Illinois is a signatory to the Uniform Prenuptial Agreement Act. The recent divorce between Citadel Funds founder Ken Griffin and his wife Anne Dias-Griffin has seen her challenge the prenuptial agreement the couple signed in 2002.
The legal consensus on prenuptial agreements is that they’re settled law. The Uniform Prenuptial Agreement Act lays out stringent conditions for setting up a prenup, and so long as those guidelines are followed, it’s very difficult to get a judge to set it aside. The provisions of the Act also make prenuptial agreements much easier to enforce when they are upheld; in general, what’s on the paper is what gets paid or divided up. While the Griffin divorce is high profile because of the amount of money involved, most prenups challenges are unsuccessful.

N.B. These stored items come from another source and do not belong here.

Simulation summary

With PBEsol, we obtain for Pd₄Co in #87 (antiferromagnetic order between adjacent (001) planes) a theoretical density of 11.59 g/cm³ and a mean NN distance of 2.678 Å.
Calculations on Cu₂CaCs₂S₄ in #12 with r²SCAN yield a theoretical density of 4.025 g/cm³, a mean NN distance of 2.604 Å, a unit-cell parameter a of 15.32 Å, a lattice parameter b of 4.004 Å, a c of 7.972 Å and a β (conventional cell) of 108.7 degrees.
With r²SCAN, we obtain for In₂B₃As₃Sb₂ in #44 a theoretical density of 5.800 g/cm³, a mean NN distance of 2.231 Å, a unit-cell parameter a of 3.397 Å, a lattice parameter b of 3.881 Å, a c of 31.72 Å and a mean distance d_avg of the 4 nearest atoms from the In site of 2.842 Å.
In experiments on PbNb2O6 (phase not stated), the density is 6.6 g/cm³ (298 K). Calculations on PbNb₂O₆ in #15 with r²SCAN yield a theoretical density of 6.830 g/cm³, a mean NN distance of 1.922 Å, a unit-cell parameter a of 17.16 Å, a lattice parameter b of 4.924 Å, a c of 5.628 Å and a β (conventional cell) of 90.82 degrees.
Calculations on AgHf₂As₄ in #115 with r²SCAN yield a theoretical density of 9.266 g/cm³, a mean NN distance of 2.684 Å, a unit-cell parameter a of 3.711 Å, a c of 9.948 Å and a mean distance d_avg of the 4 nearest atoms from the Ag site of 2.647 Å.
With r²SCAN, we obtain for Hf5Si2N3 in R-3m a theoretical density of 11.68 g/cm³, a mean NN distance of 2.353 Å, a unit-cell parameter a of 3.183 Å, a c of 48.14 Å and a mean distance d_avg of the 12 nearest atoms from the Si site of 2.968 Å.
With r²SCAN, we obtain for K3MoO4 in I-43m a theoretical density of 3.156 g/cm³, a mean NN distance of 2.169 Å, a unit-cell parameter a of 6.632 Å and an average distance from the O site to its first coordination shell of 1.846 Å.
With r²SCAN, we obtain for Zn3GeS2Se2 in Cmmm a theoretical density of 5.568 g/cm³, a mean NN distance of 2.597 Å, a unit-cell parameter a of 7.474 Å, a lattice parameter b of 10.44 Å, a c of 3.751 Å and a mean distance d_avg of the 6 nearest atoms from the Zn site of 2.619 Å.
Calculations on TaY₂P₃O in #71 with r²SCAN yield a theoretical density of 5.605 g/cm³, a mean NN distance of 2.405 Å, a unit-cell parameter a of 3.899 Å, a lattice parameter b of 4.748 Å, a c of 14.97 Å and a mean distance d_avg of the 2 nearest atoms from the P site of 2.552 Å.
With r²SCAN, we obtain for InCuAg in #139 a theoretical density of 8.806 g/cm³, a mean NN distance of 2.725 Å, a unit-cell parameter a of 4.048 Å, a c of 13.18 Å and a mean distance d_avg of the 9 nearest atoms from the In site of 2.860 Å.
Calculations on Co₂WTa in #11 with r²SCAN yield a theoretical density of 14.83 g/cm³, a mean NN distance of 2.488 Å, a unit-cell parameter a of 4.891 Å, a lattice parameter b of 4.182 Å, a c of 5.516 Å and a β (conventional cell) of 106.7 degrees.
With r²SCAN, we obtain for C₆GeSi₅ in #156 a theoretical density of 3.595 g/cm³, a mean NN distance of 1.854 Å, a unit-cell parameter a of 3.034 Å, a c of 16.52 Å and a mean distance d_avg of the 4 nearest atoms from the C site of 1.827 Å.
Calculations on Bi₄AgNi in #123 with r²SCAN yield a theoretical density of 10.39 g/cm³, a mean NN distance of 2.914 Å, a unit-cell parameter a of 4.787 Å, a c of 6.992 Å and a mean distance d_avg of the 9 nearest atoms from the Bi site of 3.182 Å.
Calculations on AlMoNb₂ in #123 with r²SCAN yield a theoretical density of 7.613 g/cm³ and a mean NN distance of 2.793 Å.
Calculations on AuLi₃I₄ in #38 with HSE06 yield a theoretical density of 4.553 g/cm³, a mean NN distance of 2.770 Å, a unit-cell parameter a of 4.581 Å, a lattice parameter b of 9.066 Å, a c of 12.74 Å and a mean distance d_avg of the 4 nearest atoms from the Au site of 2.813 Å.
Calculations on rhombohedral double perovskite MnLa₂NiO₆ with PBEsol yield a theoretical density of 7.191 g/cm³, a mean NN distance of 2.010 Å, a unit-cell parameter a of 5.466 Å, a c of 13.05 Å and a mean distance d_avg of the 6 nearest atoms from the Ni site of 1.987 Å.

While prenups are strong, a handful of conditions can nullify one. Fraud and undervaluing assets brought into the marriage are the two most common claims. In the Griffin divorce case, Dias-Griffin says that the financial terms of the prenuptial agreement were disclosed three days before the wedding, and given the nature of her husband’s business, that was inadequate time for her to bring herself up to speed on them. Coercion is the other condition that can nullify or modify a prenuptial agreement, and it’s the coercion claim that Dias-Griffin is using for her primary argument. Her court filing states that her husband, when confronted with her reluctance to sign, got violently angry and then recommended a psychiatrist with which he had an existing professional relationship.
Prenuptial agreements are important legal instruments and have a number of subtleties involved in their creation and amendment. While they are only rarely set aside by the courts, defending a prenuptial agreement against a challenge is something that should be handled by a family law practice.